This year, when freshmen at the University of Dayton walk into their first class, they’ll already know exactly how much money they’ll spend on tuition for a college education in the next four years. On the dot. No surprises, no unexpected expenses.
That’s because of a new program that university officials have approved for the 2013-2014 school year. It’s more or less a tuition guarantee: at the beginning of their freshman year, incoming students will receive a two-page financial prospectus (see the example below). The tuition price will be set in stone for four years—$16,950 per year, for example, though the exact price will vary for each student—with estimates on costs for other expenses like housing and meal plans. The university then guarantees that tuition price for four years by promising to increase scholarships and financial aid to offset any tuition increases, therefore keeping the net price the same for the student.
It’s a first-of-its-kind effort by a higher ed institution to be transparent about its costs and keep them stable. Dayton officials say they’re conscious of larger conversations about the cost of college and student debt, particularly when it comes to unplanned expenses, and they thought this was something the university could do to add some certainty as prospective students considered whether to attend and what it would cost. University president Daniel Curran went before the school’s board of trustees four times to persuade them it was the right thing to do.
“There’s been a lot of public interest in the cost of college. We’ve been wondering: What’s our role? What’s our contribution? Everybody is acting like it’s somebody else’s problem,” says Sundar Kumarasamy, Dayton’s vice president of enrollment management. “If our parents and students aren’t going to be successful down the road, we’re not helping our university community. So this is the sticker price you’re going to pay for the next four years. We’re hoping the transparency of costs will help them make good judgments.”
The rest of the higher education world is going to be watching closely to see how Dayton’s experiment works. It’s already earned the endorsement of David Warren, president of the National Association of Independent Colleges and Universities. It bears some similarities to the College Scorecard that President Barack Obama proposed in his State of the Union address this week, an idea the White House has floated before. According to the Columbus Dispatch, Ohio University is already considering a tuition guarantee of its own, and Kumarasamy says he’s consulted with administrators there about transferring the policy from a private school like Dayton to a public one like Ohio.
“It gives some predictability. This is going to be what it’s going to cost for four years. It’s about transparency,” says Megan McClean, managing director of policy at the National Association of Student Financial Aid Administrators.
It’s not a foolproof plan, however.
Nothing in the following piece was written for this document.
Simulation summary

Calculations on CaCu4Sb2 (R-3m) with HSE06 (remark: without LO-TO splitting) yield a highest-frequency Γ mode without LO–TO splitting of 189 cm-1. Calculations on cubic ZrMnF6 (biaxially strained by -0.5% in the (001) plane) with PBE0 (remark: without LO-TO splitting) yield a highest-frequency Γ mode without LO–TO splitting of 651 cm-1. Calculations on In4ZnN4S (R3m) (biaxially strained by -1% in the (0001) plane) with PET-OMAD-S (machine-learned potential) (remark: without LO-TO splitting) yield a highest-frequency Γ mode without LO–TO splitting of 590 cm-1. Calculations on Nb3Ta3As3Sb2P (C2) (biaxially strained by -1.5% in the (001) plane) with PET-MAD-S 1.6+D3(BJ) (machine-learned potential) (remark: without LO-TO splitting) yield a highest-frequency Γ mode without LO–TO splitting of 351 cm-1. With PBEsol, we obtain for ordered MgS0.5Se0.5 (P-4m2) (remark: without LO-TO splitting) a highest-frequency Γ mode without LO–TO splitting of 326 cm-1. With PET-OMat-S (machine-learned potential), we obtain for NiIr2La2 (Immm) (biaxially strained by +4.5% in the (001) plane) (remark: without LO-TO splitting) a highest-frequency Γ mode without LO–TO splitting of 167 cm-1. Calculations on elpasolite BiAgCs2Br6 with PBEsol (remark: without LO-TO splitting) yield a highest-frequency Γ mode without LO–TO splitting of 175 cm-1. Measurements on it find a highest zone-centre phonon of 177 cm⁻¹ (by Raman spectroscopy, on a single crystal). Calculations on B2CS (I-42d) with PBEsol (remark: without LO-TO splitting) yield a highest-frequency Γ mode without LO–TO splitting of 1019 cm-1. Calculations on Ti3Co2In3 (P-62m) (on the lattice of Zr3Co2In3) with PBEsol (remark: without LO-TO splitting) yield a highest-frequency Γ mode without LO–TO splitting of 221 cm-1. Calculations on Sr2P2O7 (C2/m) (+2.25% shear strain between [001] and [010]) with r2SCAN+D4 (remark: without LO-TO splitting) yield a highest-frequency Γ mode without LO–TO splitting of 1108 cm-1. With PET-OMat-S (machine-learned potential), we obtain for SnAu2Sb (R-3m) (biaxially strained by -1.5% in the (11-20) plane) (remark: without LO-TO splitting) a highest-frequency Γ mode without LO–TO splitting of 125 cm-1. Calculations on ordered MgS0.5Te0.5 (R-3m) with PET-OMAD-S (machine-learned potential) (remark: without LO-TO splitting) yield a highest-frequency Γ mode without LO–TO splitting of 316 cm-1. Calculations on RhPtYLa (Amm2) with PBEsol (remark: without LO-TO splitting) yield a highest-frequency Γ mode without LO–TO splitting of 148 cm-1. With PET-OMAD-S (machine-learned potential), we obtain for ZrSnCl6 (R-3) (remark: without LO-TO splitting) a highest-frequency Γ mode without LO–TO splitting of 316 cm-1. Calculations on Au3Mg2Ca (P4/mmm) with r²SCAN (remark: without LO-TO splitting) yield a highest-frequency Γ mode without LO–TO splitting of 245 cm-1. With PBEsol, we obtain for GaZr2Sb3 (P-4m2) (under +1.2% shear between [100] and [001]) (remark: without LO-TO splitting) a highest-frequency Γ mode without LO–TO splitting of 206 cm-1. With PBEsol, we obtain for BiYK2S4 (P2/m) (+0.75% [100] uniaxial strain) (remark: without LO-TO splitting) a highest-frequency Γ mode without LO–TO splitting of 262 cm-1. With PBEsol, we obtain for Al2YSc2N5 (R3m) (biaxially strained by +3% in the (0001) plane) (remark: without LO-TO splitting) a highest-frequency Γ mode without LO–TO splitting of 659 cm-1. With HSE06, we obtain for Ta2HfC2 (Immm) (remark: without LO-TO splitting) a highest-frequency Γ mode without LO–TO splitting of 667 cm-1. With r²SCAN, we obtain for ordered Ga0.4Al0.6P0.6Sb0.4 (R3m) (remark: without LO-TO splitting) a highest-frequency Γ mode without LO–TO splitting of 440 cm-1. With PBEsol, we obtain for chalcopyrite MgSiN2 (I-42d) (+1.5% uniaxial strain along [110]) (remark: without LO-TO splitting) a highest-frequency Γ mode without LO–TO splitting of 863 cm-1. Experimentally, unstrained MgSiN2 (wurtzite-derived orthorhombic, Pna21) has a highest zone-centre phonon of 1026 cm⁻¹ (powder, Raman). With PBEsol, we obtain for Ti2NbC2Si (P63mc) (remark: without LO-TO splitting) a highest-frequency Γ mode without LO–TO splitting of 681 cm-1. With PBEsol, we obtain for huanzalaite (WMgO4) (biaxially strained by +2% in the (001) plane) (remark: without LO-TO splitting) a highest-frequency Γ mode without LO–TO splitting of 885 cm-1. When unstrained WMgO4 (wolframite, P2/c) is measured, the highest zone-centre phonon is 916.8 cm⁻¹ (single crystal, Raman scattering). With r2SCAN+D3(BJ)-ATM, we obtain for ordered Mg0.5Cd0.5SnP2 (I-4) (remark: without LO-TO splitting) a highest-frequency Γ mode without LO–TO splitting of 370 cm-1.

For starters, it doesn’t really address the underlying factors that contribute to the rising cost of higher education and exploding student debt—a point that Kumarasamy readily concedes. When housing and meals are included, a four-year education at Dayton is still going to cost more than $100,000, even with the tuition guarantee. Some students could still be leaving with a six-figure debt.
So the issue of access is still out there, Kumarasamy acknowledges. But the hope of the guarantee is that students will know up front what they’re going to pay. Another innovative element of the plan is that it removes student fees—charges, separate from tuition, that are usually tacked on as students enroll in specific classes—from the equation. No surprises, that’s the motto. Dayton is still an elite liberal arts university, and you’re going to pay a price for that education. But you’ll always know what that price is.
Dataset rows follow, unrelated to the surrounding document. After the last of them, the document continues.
DFT results

Compound & Symmetry & Case & observed & Theory & Remark & Result \\
\hline
GaAl2As2Sb & P3m1 & - & - & LDA & - & lattice constant a 4.098 Å; lattice constant c 10.08 Å; density 4.479 g/cm³; mean distance to the nearest neighbour 2.472 Å \\
HfZrVGeO8 & I-4 & - & - & MACE-MPA-0 (machine-learned potential) & - & elastic constant C11 312.7 GPa; elastic constant C12 186.7 GPa; elastic constant C13 116.3 GPa; elastic constant C33 293.3 GPa; elastic constant C44 26.56 GPa \\
Co7Zn5B3 & Pmma & - & - & PBE & - & largest spin moment on one atom 0.000 μB \\
RuCoIr2Si8 & P2/m & under uniaxial strain of -3% in the [010] direction & - & vdW-DF-cx & - & calculated band gap 0.00 eV \\
Zr2InC MAX phase & - & under uniaxial strain of -3% in the [0001] direction & - & r²SCAN & - & volume 18.1 Å³/atom \\
In4NPAs2 & R3m & - & - & PBE & - & energy of formation 0.00 eV/atom \\
Li8GeO6 & P63cm & - & volume = 9.37 Å³/atom (diffraction) & PBEsol & - & volume 9.3 Å³/atom \\
Pd2Fe3 & R-3m & - & - & EAM (force field) & without LO-TO splitting & top optical phonon 249 cm-1 \\
Sr2ZrGeO6 & Amm2 & - & - & PBEsol & - & hole mass (harmonic mean over directions) 1.457 m_e \\
IrP3 & Im-3 & using the IrAs3 cell parameters & - & PET-OMat-S (machine-learned potential) & - & bulk modulus 67 GPa \\
Mg3As2 & Pn-3m & - & volume = 22.70 Å³/atom (diffraction) & PBEsol & - & volume 23.4 Å³/atom \\
Al3As2Sb & Cm & - & - & GW (G₀W₀@PBE) & - & calculated band gap 1.67 eV \\
Zn2SSe & P3m1 & at 1 GPa & - & PET-OMat-S+D3(BJ) (machine-learned potential) & - & lowest optical phonon at the zone centre (negative if imaginary) 42.65 cm⁻¹ \\
MgGeO3 & Cm & - & MgGeO3 (phase not stated): formation enthalpy = -1208.3 kJ/mol (298 K) & SevenNet-0 (machine-learned potential) & - & energy of formation -1.97 eV/atom \\
ZrPbS4 & P3m1 & - & - & LDA & doubtful: the gap is so narrow that the bands may be inverted & mean electron mass 0.59 m_e \\
Mg4CePtAg2 & R-3m & - & - & PBEsol & - & lattice constant a 4.645 Å; lattice constant c 26.26 Å; density 6.582 g/cm³; mean distance to the nearest neighbour 2.732 Å; shortest distance from Pt to its first shell of neighbours 2.552 Å; longest distance from Pt to its first shell of neighbours 2.787 Å \\
Co3GeSi2 & Cmmm & under biaxial strain of +2% in the (010) plane & - & PBEsol & - & net moment 0.29 μB/atom \\
Zn2SnGeO6 & R3 & - & - & PBE & - & hole mass (harmonic mean over directions) 2.396 m_e \\
Rb2MnSe2 & Ibam & - & volume = 33.13 Å³/atom (diffraction) & PBE & - & volume 34.1 Å³/atom \\
La2SSe2 & P-6m2 & - & - & PET-OMat-S+D3(BJ) (machine-learned potential) & - & shear modulus (Hill average) 11.21 GPa; Young's modulus (Hill average) 31.30 GPa; elastic constant C11 76.31 GPa; elastic constant C12 66.51 GPa; elastic constant C13 11.91 GPa; elastic constant C33 118.9 GPa \\
PbZnSe2 & P3m1 & - & - & r²SCAN & - & calculated smallest direct gap 1.667 eV \\
SnSSe & - & 2D sheet, both in-plane lattice constants changed by +0.8% & - & PBEsol & - & mean electron mass 0.33 m_e \\
SbVBr8 & P2 & under biaxial strain of -4.5% in the (010) plane & - & LDA & - & energy relative to the unstrained cell 12.84 meV/atom; mean in-plane stress, positive in tension -1.775 GPa \\
Ga3AlP4 & P3m1 & - & - & PBEsol & without LO-TO splitting & top optical phonon 443 cm-1 \\
NbMo2CN2 & P3m1 & - & - & PBEsol & - & density of states within about 0.2 eV of the Fermi level 0.330 states/eV per atom \\
AuSbS2 & P3m1 & at 2 GPa & - & PBEsol & - & volume 24.3 Å³/atom \\
WSSe & P-6m2 & - & - & PBE+D3(BJ) & - & lowest optical phonon at the zone centre (negative if imaginary) 28.85 cm⁻¹ \\
LaY4P5 & R-3m & - & - & SevenNet-0 (machine-learned potential) & - & elastic constant C44 53.01 GPa \\
TaNbO5 & Pm & under uniaxial strain of +1% in the [001] direction & - & LDA & doubtful & mean electron mass 0.67 m_e \\
SrCaC2O6 & Pmc21 & +0.75% biaxial strain in the (001) plane & - & r²SCAN & doubtful & hole mass (harmonic mean over directions) 3.904 m_e \\
DyCrSn & Pnma & - & - & PBE & - & lattice constant a 7.350 Å; lattice constant b 4.636 Å; lattice constant c 8.144 Å \\
MgCuO2 & P4mm & - & - & PBE+D3(BJ) & - & density 4.964 g/cm³; mean distance to the nearest neighbour 1.995 Å; lattice constant a 3.756 Å; lattice constant c 2.842 Å; mean distance from the Cu site to its 4 nearest neighbours 1.878 Å \\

“We shouldn’t be controlling college costs by reducing what we offer or what we’re invested in. We can’t throw the baby out with the bath water,” Kumarasamy says. “That’s the risk a person has to take. They have to make a decision about putting themselves in the game. But now they know how much is going to come out of their pocket.”
There is also some skepticism about whether this policy is feasible for public universities. Dayton has theoretically put itself at substantial financial risk—by guaranteeing to cover any tuition increases with financial aid, it could end up spending a lot of money if inflation skyrockets or the school fails to meet its enrollment expectations or federal aid drops dramatically. “We’re totally exposing ourselves. We are giving up that opportunity to pass on any costs,” Kumarasamy says, though he adds that the school considers those to be “manageable risks.”
But public institutions don’t have the deep pockets that private schools often do, and they’re already in a tenuous situation with the state budget cuts of the last few years. According to national estimates from Illinois State University, the United States cut higher education spending by a combined 10.8 percent from FY 2008 to FY 2013. Could public universities really be expected to assume the financial risk that Dayton has? Some are doubtful.
But then again, maybe they can, as Ohio University’s interest might indicate. Regardless, Kumarasamy knows the pressure is on for his school’s experiment in transparency to work.
“Is this model going to scare off the public or attract the public? We’ll see,” he says. “They’ll all be watching, though, if only because they cannot possibly imagine how we can pull this off.”